Now that the president has signed this massive new spending bill into law the Secretary of the Treasury will be able to begin buying any kind of “bad debt” he thinks should be removed from the books of a variety of private sector firms. His power to make these decisions is virtually unrestrained and there’s no doubt in my mind that one of the things he’s going to buy on behalf of you and me is something called a credit default swaps contract.

We have a roughly $60 trillion dollar exposure in the market where they trade these credit default swaps, which most people don’t know anything about. I can tell you this bill does absolutely nothing to protect any of the $700 billion in taxpayer money this bill will allow to be spent from that kind of bad debt.

You might wonder what a credit default swaps contract is – I certainly did the first time I heard the term. Credit default swaps enable lenders (banks and other financial entities) to a company to purchase what amounts to insurance that will protect them if the company defaults on its debts. The number of these contracts in the system has grown at an astonishing rate in recent years and the nominal amount of debt guaranteed by them has risen from a bit more than $600 billion in 2001 to around $60 trillion this year. That’s an increase of a 1,000 percent in only seven years.

Speculators who think a financial firm such as AIG will fail can buy a credit-default swaps contract and they will profit if they are right. And because markets can sometimes behave like a heard of cattle, an increase in the price of a credit default swaps contract outstanding against a particular firm may scare other investors and actually drive down the company’s stock, even though the company’s books are strong.

As we have already seen with the sudden collapse of the insurance firm AIG, there is real reason to be concerned. The collapse of another major firm in the credit default swaps market could set off a chain of problems that would cascade through our economy.

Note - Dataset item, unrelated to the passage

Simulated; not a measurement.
{"formula": "La4Co3Ni", "space_group": "Pmm2", "property": "plasma frequency and Fermi velocity", "method": {"name": "r²SCAN", "program": "The DFT code and BoltzTraP2 26.3.1", "known_error": "In our tests on 28 metals, its plasma frequencies missed the measured ones by 13% in the median and were mostly too high, most of all in the magnets Fe and FeSn, at 1.7 and 2.6 times the measured."}, "notes": ["BoltzTraP2 interpolated the bands from 1063 irreducible k-points. The sums over the Fermi surface are at 300 K, without spin–orbit coupling. The plasma frequency is Drude's, unscreened. All electrons are taken to have one mean free path λ, which isn't calculated. Correlations that make electrons heavier are left out.", "These are the figures of the magnetic order that is given, and can change much with that order.", "The remaining notes are on the crystal's structure and ground state.", "r²SCAN puts the magnetic metals Cr, Fe and Co too low in energy beside many of their compounds, so one that has been made can seem unstable, most of all where that element is among its competing phases.", "r²SCAN can give a metal moments that are too large, or that the real one lacks, and can choose the wrong order."], "caution": "The crystal's structure or ground state is in some doubt; see the notes after the results.", "values": {"plasma_frequency_eV": 1.79, "rms_fermi_velocity_1e5_m_per_s": 2.1, "resistivity_times_mean_free_path_1e-16_ohm_m2": 35.0, "lowest_plasma_frequency_eV": 1.12, "highest_plasma_frequency_eV": 2.42, "resistivity_times_mean_free_path_along_best_axis_1e-16_ohm_m2": 20.6, "resistivity_times_mean_free_path_along_worst_axis_1e-16_ohm_m2": 72.0}, "structure": {"cell": {"a": 4.017, "b": 3.921, "c": 12.424}, "sites": [["La", "1a", 0, 0, 0], ["La", "1b", 0, 0.5, 0.2656], ["La", "1c", 0.5, 0, 0.4949], ["La", "1d", 0.5, 0.5, 0.7668], ["Co", "1a", 0, 0, 0.6752], ["Co", "1b", 0, 0.5, 0.5871], ["Co", "1c", 0.5, 0, 0.1832], ["Ni", "1d", 0.5, 0.5, 0.072]], "relaxed_in": "r²SCAN", "starting_structure": "a calculated one from the Alexandria database"}, "ground_state": {"method": "r²SCAN", "program": "dft", "energy_above_hull_meV_per_atom": 100, "magnetic_order": "antiferromagnetic"}, "notes_on_the_results": {"notes": ["The plasma frequency is 2.42 eV along b, 1.58 along a and 1.12 along c, with a root mean square of 1.79. On their own k-mesh, these sums have 0.68 states per eV and atom at the Fermi level.", "The resistivity times λ is 20.6 × 10⁻¹⁶ Ω m² along b, 43.0 along a and 72.0 along c, with a harmonic mean of 35.0.", "The remaining notes are on the crystal's structure and ground state.", "In its magnetic order, a distortion strains the crystal by up to 0.2% and shifts atoms by up to 0.01 Å, which is averaged out in the structure that is given."]}, "run_times": {"this_property": ["r²SCAN single point with band energies, 10 runs (16 atoms, 216 k-points, spin-polarised): from 92 s (bands at 61 k-points) to 5.6 min (bands at 320 k-points) on 16 vCPUs (AMD EPYC), summing to 31 min.", "BoltzTraP2, band interpolation and Boltzmann transport, 4 runs (16 atoms): from 4 s (26 bands, 61 irreducible k-points) to 9 s (26 bands, 1,063 irreducible k-points) on 4 vCPUs (AMD EPYC), summing to 24 s.", "Together these used 8.2 vCPU-hours."]}}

In my opinion these credit default swaps contracts could be the most dangerous things floating around in our financial system and the way things are set up right now nobody can tell for sure what those swaps traders are up to. We need our regulators to be able to see what’s going on there. We need a revised system – something along the lines of what we do in the commodities markets – to provide transparency and accountability for both buyers and sellers. The bill that I opposed today doesn’t do any of that.